Don’T Be Hidebound By Precedent Worry Change Is Good Dropping The Old Creates New Worlds.
Daydream for a moment here, please.
Press forward into time 25 years and see a daughter and father walking in Hamp Park. The child sees a sign commemorating the Rev. Clifton Hamp.
She asks: “Who was he, Dad?”
The dad explains. He was a pastor with a vision. A black, he moved to Spokane in the 1950s and became a minister who took to heart the words of the Bible. Feed the hungry. Visit the poor. Help the helpless.
He helped found a church. He gave away dinners each Thanksgiving and Christmas, and every summer, he invited to camp children too poor to pay for it.
It became known as Hamp’s Camp and the community heard the laughter of thousands of children returning from a week of swimming, hiking, playing, learning the lessons that only nature can provide, especially to children hemmed in by cities.

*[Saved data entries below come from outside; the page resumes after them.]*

DFT results

Crystal; Symmetry; System; Functional; E_f [eV atom⁻¹]; measured
B8 magnesium telluride; -; -; r²SCAN; -1.0; MgTe (P63mc): formation enthalpy -208 kJ/mol (powder, tabulated experimental enthalpy)
Br6SnZr; P312, no. 149; -; r²SCAN+rVV10; -1.3; -
Ba2Ir3PtSn4; P4/nmm, no. 129; spin polarisation off; GGA-PBE; -0.5; -
Cu2Si2Zr; I4/mmm, no. 139; -; r²SCAN; -0.5; -
double perovskite AlH6LiNa2; -; -; r²SCAN; -0.3; -
GaSe2Y; R-3m, no. 166; -; r²SCAN+rVV10; -1.4; -
AlB; R-3m, no. 166; -; r²SCAN; 0.0; -
ThCr2Si2-type Co2PrSi2; -; -; r²SCAN; -0.7; -
AlGd3N; Pm-3m, no. 221; -; r²SCAN; -0.9; -
AsS4Tl3; R3m, no. 160; -; r²SCAN; -0.4; -
F7LaNi; P2_1, no. 4; -; r²SCAN+U; -2.8; -
GeO2 (germanium dioxide); I4_1/amd, no. 141; -; r²SCAN+rVV10; -1.8; GeO2 (phase not stated): formation enthalpy -580 kJ/mol (298 K)
TlCl3 (thallium(III) chloride); Pnnm, no. 58; -; r²SCAN+rVV10; -0.9; TlCl3 (monoclinic, C2/m): formation enthalpy -315.1 kJ/mol (298 K)
H2P2Zn; P1, no. 1; -; r²SCAN; -0.2; -
AuPdSn2; P-3m1, no. 164; -; r²SCAN; -0.3; -
CuInSiTe4; I-4, no. 82; -; r²SCAN+rVV10; -0.2; -
O4Pr4Se3; Amm2, no. 38; -; r²SCAN; -3.0; -
GePdTm; Imm2, no. 44; -; r²SCAN; -1.1; -
AlMgO4Sc; P2/m, no. 10; -; r²SCAN+rVV10; -3.4; -
MgTaN2; P63/mmc; -; r²SCAN; -1.3; -
H2K2O5Te; P-1, no. 2; -; GGA-PBEsol; -1.4; -
AlO8ReW; P3m1, no. 156; -; r²SCAN; -2.3; -
cubic indium nitride; -; -; r²SCAN+rVV10; -0.1; InN (wurtzite, P63mc): formation enthalpy -17.6 kJ/mol, or -0.0912 eV/atom (298 K)
ScVSb; Cmcm; -; r²SCAN+rVV10; -0.7; -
{"formula": "bare wurtzite ZnO(10-10)", "case": "ordered monolayer of the thiol C4H10S (R-SH → RS* + H*, R = butyl, H* on a surface anion), 4.47 molecules per nm², 3 per cell", "xc": "rev-vdW-DF2", "remark": "this kind of calculation missed its lab check", "adlayer thickness from the outermost atom of the uncoated surface to that of the adsorbates, disregarding hydrogen [Å]": 6.2}
{"formula": "clean (-111)-oriented monoclinic HfO2 surface", "case": "C atom (in C5H7O2; bonded to O and 2 C; one of 2 alike) of reacted acetylacetone (enol) (split into C5H7O2 (on Hf) and H (on O)), at a coverage of 0.76/nm²", "xc": "r²SCAN on r²SCAN+rVV10 geometries", "remark": "other products may be lower; less sure, as electrons probably drifted into a level that the hole pulls down", "Bader charge of C with the core hole (hole charge included) [e]": -0.36, "change in adsorbate Bader electron population from the ground state to the core-hole state (overestimates electron transfer)": 0.19}
{"formula": "α-quartz SiO2", "sg": "P3221", "case": "As on Si's site next to P on Si's site, charge +1, spin 1/2, about C1 symmetry, nucleus: O with 1 Si at 1.64 Å and 1 As at 1.72 Å, 1.72 Å from the atom with the most spin", "xc": "r²SCAN on HSE06 geometries", "remark": "this charge is never the stable one", "¹⁷O quadrupole coupling constant [MHz]": -8.08, "atomic spin population (Voronoi partitioning) [electrons]": 0.041}
{"formula": "the gas-phase dissociative ionization e⁻ + Ga(O2CH)2 → Ga(O2CH)⁺ + O2CH + 2 e⁻", "xc": "B2GP-PLYP-D3(BJ)//ωB97X-D3(BJ)", "remark": "not checked against measurements", "thermochemical threshold at 0 K [eV]": 11.81}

Simulation summary

amorphous mixed oxide of indium, gallium and zinc in the atomic proportions 5:1:3, O atom (bonded to 2 In and 1 Ga; 3.88 Å from the defect) at interstitial H (charge +1; as a hydroxyl; nearest metals In at 2.5 Å, In at 2.5 Å, In at 3.0 Å, In at 3.0 Å and In at 3.0 Å) / DFT-r2SCAN (remark: not checked against measurements; a learned potential made the glass; without the cell's charged background, about 0.2 eV higher per unit of positive charge; with the core hole its sign may differ) / initial-state contribution to the O 1s binding energy shift from the average over O atoms in the defect-free film: -0.52 eV / initial-state O 1s core-level shift (CLS) from the same atom's binding energy in the pristine structure: 0.05 eV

The dad also explains that he never knew the Rev. Hamp personally, but on a field trip one day his school came to the park, which was renamed in 1998. They looked at the plaque and the teacher gave a short history lesson on Hamp’s work, and about other African American families who helped shape Spokane, especially the East Central Neighborhood.
Sometimes, that’s how history comes alive, the dad said. A child sees a street name, a park name, a school name and asks questions. Who was Glover? Who was Aubrey L. White? Who was Jim Chase? Who was Elizabeth Sharpley? And then, you connect the child to the past.
The dad also explains to his daughter that when the name change was proposed, controversy erupted. The park was known as Liberty Park and the committees that could have easily made the decision to change the name passed the decision on to other committees.
They were afraid to set a precedent, to rename an established park. They were afraid to bend some rules. But sometimes, rules should be bent. As musician Tuli Kupferberg once said: “When patterns are broken, new worlds can emerge.”
And finally, the committee showed courage and changed the name from Liberty Park to Hamp Park. That’s why, dear daughter, you know the history of a great man. And the people and community he once helped.